The economy has struggled to recover from the recent recession, which
was triggered by a large decline in house prices and a financial crisis
— events unlike anything this country has seen since the Great
Depression. During the recovery, the pace of growth in the nation’s
output has been anemic compared with that during most other recoveries
since World War II, and the unemployment rate has remained quite high.
For the federal government, the sharply lower revenues and elevated
spending deriving from the financial turmoil and severe drop in economic
activity — combined with the costs of various policies implemented in
response to those conditions and an imbalance between revenues and
spending that predated the recession — have caused budget deficits to
surge in the past two years. The deficits of $1.4 trillion in 2009 and
$1.3 trillion in 2010 are, when measured as a share of gross domestic
product (GDP), the largest since 1945 — representing 10.0 percent and
8.9 percent of the nation’s output, respectively.

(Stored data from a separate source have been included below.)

compound  space group  theory  result  experiment
Na2V3Br8  R-3m, rhombohedral  r²SCAN+U+rVV10 shifted to the HSE06 gap  ordinary-ray index of refraction at a wavelength of 589 nm 1.88; refractive index along the c axis at 589 nm 1.86  -
CuGaF6  R-3, rhombohedral  r²SCAN shifted to the HSE06 gap  ordinary-ray index of refraction at a wavelength of 589 nm 1.73; refractive index along the c axis at 589 nm 1.76  -
CsZnPS4  P21/m, monoclinic  r²SCAN+rVV10 shifted to the HSE06 gap  refractive index along the b axis at 589 nm 2.05; refractive index at 589 nm normal to the ab plane 2.06; index of refraction for a-polarized light (589 nm) 2.22  -
ordered KGa0.5Al0.5F3  R-3, rhombohedral  r²SCAN shifted to the HSE06 gap  ordinary-ray index of refraction at a wavelength of 589 nm 1.55; refractive index along the c axis at 589 nm 1.56  -
LiTl2SbO6  R3  r²SCAN shifted to the HSE06 gap  ordinary-ray index of refraction at a wavelength of 589 nm 2.36; refractive index along the c axis at 589 nm 2.25  -
CaC2-type barium peroxide  -  r²SCAN shifted to the HSE06 gap  ordinary-ray index of refraction at a wavelength of 589 nm 1.79; refractive index along the c axis at 589 nm 1.93  refractive index = 1.85 (at 589 nm, greatest principal value)
(H3O)Cl·H2O  P21/c, monoclinic  r²SCAN+rVV10 shifted to the HSE06 gap  refractive index at 589 nm for light polarized at 3° to a 1.56; refractive index along the b axis at 589 nm 1.58; refractive index at 589 nm nearly normal to the ab plane 1.59  -
LiAuThTe3  Cmcm  r²SCAN+rVV10 shifted to the HSE06 gap  index of refraction for a-polarized light (589 nm) 4.33; refractive index along the b axis at 589 nm 3.65; refractive index along the c axis at 589 nm 3.91  -
Na3MnNp2N6  C2/m, monoclinic  r²SCAN shifted to the HSE06 gap  refractive index at 589 nm nearly normal to the ab plane 2.27; refractive index along the b axis at 589 nm 2.90; refractive index at 589 nm for light polarized at 8° to a 3.36  -
Tl2AlF5  Cmcm  r²SCAN shifted to the HSE06 gap  index of refraction for a-polarized light (589 nm) 1.68; refractive index along the b axis at 589 nm 1.68; refractive index along the c axis at 589 nm 1.73  -
TlCaBiCl6  P-31c, trigonal  r²SCAN shifted to the HSE06 gap + spin-orbit coupling  ordinary-ray index of refraction at a wavelength of 589 nm 2.02; refractive index along the c axis at 589 nm 2.00  -
Li4CrSiO6  C2  r²SCAN+U shifted to the HSE06 gap  refractive index along the c axis at 589 nm 1.89; refractive index along the b axis at 589 nm 2.11; RI (589 nm, ⊥ bc plane) 2.16  -
SrAs2O4  C2/m  r²SCAN+rVV10 shifted to the HSE06 gap  index of refraction for a-polarized light (589 nm) 1.83; refractive index at 589 nm normal to the ab plane 1.87; refractive index along the b axis at 589 nm 2.10  -
Yb(BH4)2 (ytterbium(II) borohydride)  Fddd, orthorhombic  r²SCAN shifted to the HSE06 gap  index of refraction for a-polarized light (589 nm) 1.82; refractive index along the b axis at 589 nm 1.89; refractive index along the c axis at 589 nm 1.85  -
C11H11ClO3  P21, monoclinic  r²SCAN+rVV10 shifted to the HSE06 gap  refractive index at 589 nm for light polarized at 19° to a 1.62; refractive index along the b axis at 589 nm 1.71; refractive index at 17° from [001] at a wavelength of 589 nm 2.61  -
C3H6Cl4N3O2P3  Cmc21, orthorhombic  r²SCAN+rVV10 shifted to the HSE06 gap  index of refraction for a-polarized light (589 nm) 1.69; refractive index along the b axis at 589 nm 1.68; refractive index along the c axis at 589 nm 1.70  -
LiAuS  Fddd, orthorhombic  r²SCAN shifted to the HSE06 gap + spin-orbit coupling  index of refraction for a-polarized light (589 nm) 2.85; refractive index along the b axis at 589 nm 2.87; refractive index along the c axis at 589 nm 2.73  -
CaBiO2At  I4mm, tetragonal  r²SCAN shifted to the HSE06 gap  ordinary-ray index of refraction at a wavelength of 589 nm 2.67; refractive index along the c axis at 589 nm 2.39  -
MgIn2O4 (magnesium indium oxide)  Imma, orthorhombic  r²SCAN shifted to the HSE06 gap  index of refraction for a-polarized light (589 nm) 1.95; refractive index along the b axis at 589 nm 2.00; refractive index along the c axis at 589 nm 1.98  -
Cs2RbRh3F12  R-3m, rhombohedral  r²SCAN shifted to the HSE06 gap  ordinary-ray index of refraction at a wavelength of 589 nm 1.76; refractive index along the c axis at 589 nm 1.67  -
KGe (potassium germanide)  I41/acd, tetragonal  r²SCAN shifted to the HSE06 gap  ordinary-ray index of refraction at a wavelength of 589 nm 4.00; refractive index along the c axis at 589 nm 4.16  -
RbKUF6  P-31c, trigonal  r²SCAN+U shifted to the HSE06 gap  ordinary-ray index of refraction at a wavelength of 589 nm 1.43; refractive index along the c axis at 589 nm 1.41  -
ordered NaBa0.5Sr0.5Br3  R3, rhombohedral  r²SCAN+rVV10 shifted to the HSE06 gap  ordinary-ray index of refraction at a wavelength of 589 nm 1.75; refractive index along the c axis at 589 nm 1.73  -
chalcopyrite CdGeP2  I-42d  r²SCAN shifted to the HSE06 gap  ordinary-ray index of refraction at a wavelength of 589 nm 3.76; refractive index along the c axis at 589 nm 3.79  refractive index = 3.1422 (single crystal, at 10600 nm, in the basal plane), refractive index = 3.2282 (at 2100 nm, along c, prism)
RbCr(CO3)2  R-3, rhombohedral  r²SCAN+U shifted to the HSE06 gap  ordinary-ray index of refraction at a wavelength of 589 nm 1.80; refractive index along the c axis at 589 nm 1.57  -
Rb5OBrCl2  Immm, orthorhombic  r²SCAN+rVV10 shifted to the HSE06 gap  index of refraction for a-polarized light (589 nm) 1.60; refractive index along the b axis at 589 nm 1.63; refractive index along the c axis at 589 nm 1.62  -
C4H10BN3  P21/c, monoclinic  r²SCAN+rVV10 shifted to the HSE06 gap  refractive index along the b axis at 589 nm 1.62; refractive index at 589 nm for light polarized at 21° to a 1.68; refractive index at 33° from [001] at a wavelength of 589 nm 1.72  -
PtAuF6  P-1  r²SCAN shifted to the HSE06 gap  refractive index at 589 nm for light polarized almost perpendicular to the bc plane 1.89; n (λ = 589 nm, E at 13° to b) 2.21; refractive index at 14° from [001] at a wavelength of 589 nm 2.24  -
C7H5FO2 (fluorobenzoic acid)  P21/c, monoclinic  r²SCAN+rVV10 shifted to the HSE06 gap  index of refraction for a-polarized light (589 nm) 1.57; refractive index along the b axis at 589 nm 1.86; refractive index along the c axis at 589 nm 1.92  -
BiCuTe2  Pnma, orthorhombic  r²SCAN+rVV10 shifted to the HSE06 gap  index of refraction for a-polarized light (589 nm) 4.62; refractive index along the b axis at 589 nm 5.54; refractive index along the c axis at 589 nm 5.23  -
Tl2PbBr4  Pbam, orthorhombic  r²SCAN shifted to the HSE06 gap + spin-orbit coupling  index of refraction for a-polarized light (589 nm) 2.42; refractive index along the b axis at 589 nm 2.33; refractive index along the c axis at 589 nm 2.40  -
SrV13O18  P1, triclinic  r²SCAN+U shifted to the HSE06 gap  refractive index at 31° from [001] at a wavelength of 589 nm 3.16; refractive index at 589 nm for light polarized at 19° to a 2.81; n (λ = 589 nm, E at 36° to b) 4.59  -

For 2011, the Congressional Budget Office (CBO) projects that if
current laws remain unchanged, the federal budget will show a deficit of
close to $1.5 trillion, or 9.8 percent of GDP. The deficits in CBO’s
baseline projections drop markedly over the next few years as a share of
output and average 3.1 percent of GDP from 2014 to 2021. Those
projections, however, are based on the assumption that tax and spending
policies unfold as specified in current law. Consequently, they
understate the budget deficits that would occur if many policies
currently in place were continued, rather than allowed to expire as
scheduled under current law.
The Economic Outlook
Although recent actions by U.S. policymakers should help support
further gains in real (inflation-adjusted) GDP in 2011, production and
employment are likely to stay well below the economy’s potential for a
number of years. CBO expects that economic growth will remain moderate
this year and next. As measured by the change from the fourth quarter of
the previous year, real GDP is projected to increase by 3.1 percent this
year and by 2.8 percent next year. That forecast reflects CBO’s
expectation of continued strong growth in business investment,
improvements in both residential investment and net exports, and modest
increases in consumer spending. It also includes the impact of the Tax
Relief, Unemployment Insurance Reauthorization, and Job Creation Act of
2010 (referred to in this report as the 2010 tax act), enacted in
December, which provides a short-term boost to the economy by reducing
some taxes, extending unemployment benefits, and delaying an increase in
taxes that would otherwise have occurred in 2011. CBO projects that
inflation will remain very low in 2011 and 2012, reflecting the large
amount of unused resources in the economy, and will average no more than
2.0 percent a year between 2013 and 2016.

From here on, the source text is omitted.